Skip to main content

Overview

This guide walks you through creating an Amazon EKS cluster optimized for running Smallest Self-Host with GPU acceleration.

Prerequisites

1

AWS CLI

Install and configure AWS CLI:
aws --version
aws configure
2

eksctl

Install eksctl (EKS cluster management tool):
brew install eksctl
Verify:
eksctl version
3

kubectl

Install kubectl:
brew install kubectl
4

IAM Permissions

Ensure your AWS user/role has permissions to:
  • Create EKS clusters
  • Manage EC2 instances
  • Create IAM roles
  • Manage VPC resources

Cluster Configuration

Option 1: Quick Start with eksctl

Create a cluster with GPU nodes using a single command:
eksctl create cluster \
  --name smallest-cluster \
  --region us-east-1 \
  --version 1.28 \
  --nodegroup-name cpu-nodes \
  --node-type t3.large \
  --nodes 2 \
  --nodes-min 1 \
  --nodes-max 3 \
  --managed
Then add GPU node group:
eksctl create nodegroup \
  --cluster smallest-cluster \
  --region us-east-1 \
  --name gpu-nodes \
  --node-type g5.xlarge \
  --nodes 1 \
  --nodes-min 0 \
  --nodes-max 5 \
  --managed \
  --node-labels "workload=gpu,nvidia.com/gpu=true" \
  --node-taints "nvidia.com/gpu=true:NoSchedule"

• • • •

Answer from the EKS cluster guide:
1. What command installs eksctl?
2. Which node type does the GPU node group use?
3. What is the maximum node count for the CPU node group?

Record excerpts:
• • • •

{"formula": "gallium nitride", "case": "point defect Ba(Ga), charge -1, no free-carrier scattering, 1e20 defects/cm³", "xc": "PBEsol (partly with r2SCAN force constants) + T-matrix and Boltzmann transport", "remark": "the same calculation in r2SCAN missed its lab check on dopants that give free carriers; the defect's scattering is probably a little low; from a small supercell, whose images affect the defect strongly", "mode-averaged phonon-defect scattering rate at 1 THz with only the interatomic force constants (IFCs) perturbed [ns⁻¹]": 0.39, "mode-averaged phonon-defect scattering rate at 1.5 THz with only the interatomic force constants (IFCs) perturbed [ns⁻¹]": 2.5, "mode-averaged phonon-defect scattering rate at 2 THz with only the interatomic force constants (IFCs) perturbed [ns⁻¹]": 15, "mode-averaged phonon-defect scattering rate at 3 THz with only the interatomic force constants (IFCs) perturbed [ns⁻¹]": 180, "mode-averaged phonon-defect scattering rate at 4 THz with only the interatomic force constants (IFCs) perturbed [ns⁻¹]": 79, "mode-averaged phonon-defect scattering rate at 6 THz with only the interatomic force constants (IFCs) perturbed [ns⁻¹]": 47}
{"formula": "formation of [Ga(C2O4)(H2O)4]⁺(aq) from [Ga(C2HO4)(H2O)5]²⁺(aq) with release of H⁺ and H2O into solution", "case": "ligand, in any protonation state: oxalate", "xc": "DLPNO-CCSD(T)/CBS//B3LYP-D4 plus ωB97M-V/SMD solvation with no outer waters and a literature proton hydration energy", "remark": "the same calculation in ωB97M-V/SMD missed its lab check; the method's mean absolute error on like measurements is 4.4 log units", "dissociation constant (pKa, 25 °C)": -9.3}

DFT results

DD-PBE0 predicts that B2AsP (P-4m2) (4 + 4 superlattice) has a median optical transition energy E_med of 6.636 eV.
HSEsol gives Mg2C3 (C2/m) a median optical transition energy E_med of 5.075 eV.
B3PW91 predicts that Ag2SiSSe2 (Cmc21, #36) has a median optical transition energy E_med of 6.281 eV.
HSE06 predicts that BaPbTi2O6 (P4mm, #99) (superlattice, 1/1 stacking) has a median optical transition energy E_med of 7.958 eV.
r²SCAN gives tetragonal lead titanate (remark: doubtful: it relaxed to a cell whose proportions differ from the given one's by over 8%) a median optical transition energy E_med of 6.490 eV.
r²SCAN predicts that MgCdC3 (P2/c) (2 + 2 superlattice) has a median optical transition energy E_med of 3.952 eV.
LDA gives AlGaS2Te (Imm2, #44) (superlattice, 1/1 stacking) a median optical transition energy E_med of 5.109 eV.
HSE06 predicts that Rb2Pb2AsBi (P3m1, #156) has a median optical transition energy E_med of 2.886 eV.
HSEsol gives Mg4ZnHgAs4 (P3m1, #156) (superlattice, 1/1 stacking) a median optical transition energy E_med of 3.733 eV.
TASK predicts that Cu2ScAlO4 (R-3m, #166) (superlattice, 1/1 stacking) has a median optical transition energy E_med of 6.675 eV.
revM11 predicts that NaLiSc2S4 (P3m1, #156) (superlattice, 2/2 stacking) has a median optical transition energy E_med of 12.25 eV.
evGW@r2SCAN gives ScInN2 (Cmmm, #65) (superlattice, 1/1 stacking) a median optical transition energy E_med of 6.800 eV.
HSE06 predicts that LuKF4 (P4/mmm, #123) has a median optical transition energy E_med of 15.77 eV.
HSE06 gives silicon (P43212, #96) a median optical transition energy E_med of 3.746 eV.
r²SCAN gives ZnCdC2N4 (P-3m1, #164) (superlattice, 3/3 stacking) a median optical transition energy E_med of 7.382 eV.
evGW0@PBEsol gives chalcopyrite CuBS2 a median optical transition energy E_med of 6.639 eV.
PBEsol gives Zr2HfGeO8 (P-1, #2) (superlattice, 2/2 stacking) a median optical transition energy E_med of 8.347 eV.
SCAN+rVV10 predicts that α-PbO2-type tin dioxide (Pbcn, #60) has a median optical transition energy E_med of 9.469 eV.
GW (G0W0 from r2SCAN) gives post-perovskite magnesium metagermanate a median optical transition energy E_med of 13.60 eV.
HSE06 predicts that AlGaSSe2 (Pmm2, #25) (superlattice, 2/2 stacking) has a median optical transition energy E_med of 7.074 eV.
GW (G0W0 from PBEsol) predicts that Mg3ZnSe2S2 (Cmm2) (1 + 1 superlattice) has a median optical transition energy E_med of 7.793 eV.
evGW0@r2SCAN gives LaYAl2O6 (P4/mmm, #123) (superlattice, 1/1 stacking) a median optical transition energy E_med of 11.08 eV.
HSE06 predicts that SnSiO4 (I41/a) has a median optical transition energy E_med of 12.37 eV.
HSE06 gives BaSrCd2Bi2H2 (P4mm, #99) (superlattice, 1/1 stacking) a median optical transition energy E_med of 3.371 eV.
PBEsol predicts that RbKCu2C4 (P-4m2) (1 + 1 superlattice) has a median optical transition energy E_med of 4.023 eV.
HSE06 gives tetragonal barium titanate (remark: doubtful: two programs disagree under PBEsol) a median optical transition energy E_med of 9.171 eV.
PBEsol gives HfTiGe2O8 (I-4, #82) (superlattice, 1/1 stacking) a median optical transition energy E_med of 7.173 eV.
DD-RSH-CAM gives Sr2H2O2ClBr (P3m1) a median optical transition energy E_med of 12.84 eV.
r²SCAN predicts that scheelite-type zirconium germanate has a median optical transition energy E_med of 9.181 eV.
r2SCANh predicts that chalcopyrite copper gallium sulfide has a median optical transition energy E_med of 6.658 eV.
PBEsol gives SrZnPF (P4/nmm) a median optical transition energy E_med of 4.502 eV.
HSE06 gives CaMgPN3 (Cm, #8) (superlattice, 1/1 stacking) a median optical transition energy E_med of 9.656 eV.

• • • •

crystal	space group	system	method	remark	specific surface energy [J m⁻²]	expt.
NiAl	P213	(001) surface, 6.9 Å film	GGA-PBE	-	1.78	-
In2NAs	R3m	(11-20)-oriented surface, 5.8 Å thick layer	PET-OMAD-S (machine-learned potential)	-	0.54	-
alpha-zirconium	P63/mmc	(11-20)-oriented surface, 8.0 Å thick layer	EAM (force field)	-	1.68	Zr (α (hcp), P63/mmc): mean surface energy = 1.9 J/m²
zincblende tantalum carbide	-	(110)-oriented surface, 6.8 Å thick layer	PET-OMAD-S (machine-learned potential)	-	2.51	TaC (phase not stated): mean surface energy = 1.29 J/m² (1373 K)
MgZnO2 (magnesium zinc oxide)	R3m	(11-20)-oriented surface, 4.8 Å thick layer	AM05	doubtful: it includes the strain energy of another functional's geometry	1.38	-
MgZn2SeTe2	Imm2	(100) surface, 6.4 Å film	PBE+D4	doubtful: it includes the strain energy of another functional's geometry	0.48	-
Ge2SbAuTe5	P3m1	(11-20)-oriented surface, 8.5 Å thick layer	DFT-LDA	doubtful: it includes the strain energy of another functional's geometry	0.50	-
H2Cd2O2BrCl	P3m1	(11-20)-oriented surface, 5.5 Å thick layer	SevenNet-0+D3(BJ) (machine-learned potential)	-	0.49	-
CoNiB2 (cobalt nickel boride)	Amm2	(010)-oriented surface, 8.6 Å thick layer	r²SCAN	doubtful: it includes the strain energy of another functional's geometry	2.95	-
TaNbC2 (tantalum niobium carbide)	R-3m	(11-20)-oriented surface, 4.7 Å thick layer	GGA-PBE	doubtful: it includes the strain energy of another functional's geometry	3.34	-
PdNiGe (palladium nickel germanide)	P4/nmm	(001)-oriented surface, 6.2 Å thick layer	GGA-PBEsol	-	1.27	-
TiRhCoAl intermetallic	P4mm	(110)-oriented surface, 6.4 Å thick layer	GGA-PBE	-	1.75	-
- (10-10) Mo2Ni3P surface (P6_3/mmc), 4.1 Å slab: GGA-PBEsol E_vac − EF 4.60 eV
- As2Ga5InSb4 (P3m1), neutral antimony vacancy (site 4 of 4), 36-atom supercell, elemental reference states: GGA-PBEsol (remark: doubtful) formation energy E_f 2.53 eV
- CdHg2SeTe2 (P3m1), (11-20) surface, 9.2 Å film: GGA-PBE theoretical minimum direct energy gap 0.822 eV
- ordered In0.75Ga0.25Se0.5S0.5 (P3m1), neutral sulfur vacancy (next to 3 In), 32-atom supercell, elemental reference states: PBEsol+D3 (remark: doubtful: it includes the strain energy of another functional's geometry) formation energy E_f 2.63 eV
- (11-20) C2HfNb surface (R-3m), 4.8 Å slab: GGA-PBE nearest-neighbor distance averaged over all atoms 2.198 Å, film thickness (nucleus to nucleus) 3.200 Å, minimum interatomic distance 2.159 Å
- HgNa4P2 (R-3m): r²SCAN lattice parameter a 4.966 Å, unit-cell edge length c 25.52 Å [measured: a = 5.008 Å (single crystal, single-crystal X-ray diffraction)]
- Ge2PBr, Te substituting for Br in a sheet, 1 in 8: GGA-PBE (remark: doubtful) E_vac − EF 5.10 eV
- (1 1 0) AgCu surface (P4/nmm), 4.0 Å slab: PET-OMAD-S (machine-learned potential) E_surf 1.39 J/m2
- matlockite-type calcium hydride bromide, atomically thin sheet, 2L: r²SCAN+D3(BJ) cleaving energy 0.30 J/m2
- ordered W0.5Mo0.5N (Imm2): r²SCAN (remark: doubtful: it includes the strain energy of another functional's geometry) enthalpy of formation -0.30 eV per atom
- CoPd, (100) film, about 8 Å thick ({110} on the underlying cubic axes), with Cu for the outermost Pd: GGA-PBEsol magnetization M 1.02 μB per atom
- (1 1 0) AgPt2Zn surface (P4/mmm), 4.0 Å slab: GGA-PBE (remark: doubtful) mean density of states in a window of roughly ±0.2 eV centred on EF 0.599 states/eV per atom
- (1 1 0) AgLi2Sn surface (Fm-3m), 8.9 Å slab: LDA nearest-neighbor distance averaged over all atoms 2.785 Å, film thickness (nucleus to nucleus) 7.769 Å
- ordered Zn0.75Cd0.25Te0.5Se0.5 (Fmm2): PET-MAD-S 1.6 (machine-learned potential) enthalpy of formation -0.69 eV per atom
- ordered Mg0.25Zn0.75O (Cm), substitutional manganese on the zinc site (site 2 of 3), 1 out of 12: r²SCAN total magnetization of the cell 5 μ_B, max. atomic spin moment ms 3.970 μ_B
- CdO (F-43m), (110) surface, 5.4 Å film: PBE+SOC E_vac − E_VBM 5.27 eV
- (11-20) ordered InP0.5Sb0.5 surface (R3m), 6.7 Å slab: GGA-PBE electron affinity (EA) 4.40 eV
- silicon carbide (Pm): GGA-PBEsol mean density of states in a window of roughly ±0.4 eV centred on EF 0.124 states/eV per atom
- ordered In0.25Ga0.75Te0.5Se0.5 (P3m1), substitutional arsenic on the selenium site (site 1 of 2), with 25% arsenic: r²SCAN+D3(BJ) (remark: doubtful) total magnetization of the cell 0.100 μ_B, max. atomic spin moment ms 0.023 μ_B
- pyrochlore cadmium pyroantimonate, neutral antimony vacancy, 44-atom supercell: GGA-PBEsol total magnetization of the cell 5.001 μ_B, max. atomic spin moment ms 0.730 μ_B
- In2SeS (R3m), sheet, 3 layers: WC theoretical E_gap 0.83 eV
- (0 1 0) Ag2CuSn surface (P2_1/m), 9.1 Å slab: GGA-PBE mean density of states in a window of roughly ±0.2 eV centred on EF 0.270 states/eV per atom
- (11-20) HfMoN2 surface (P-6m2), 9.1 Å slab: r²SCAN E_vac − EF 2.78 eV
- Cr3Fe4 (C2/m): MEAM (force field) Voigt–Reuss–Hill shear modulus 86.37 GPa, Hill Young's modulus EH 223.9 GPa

• • • •

Answer space:
1. brew install eksctl
2. g5.xlarge
3. 3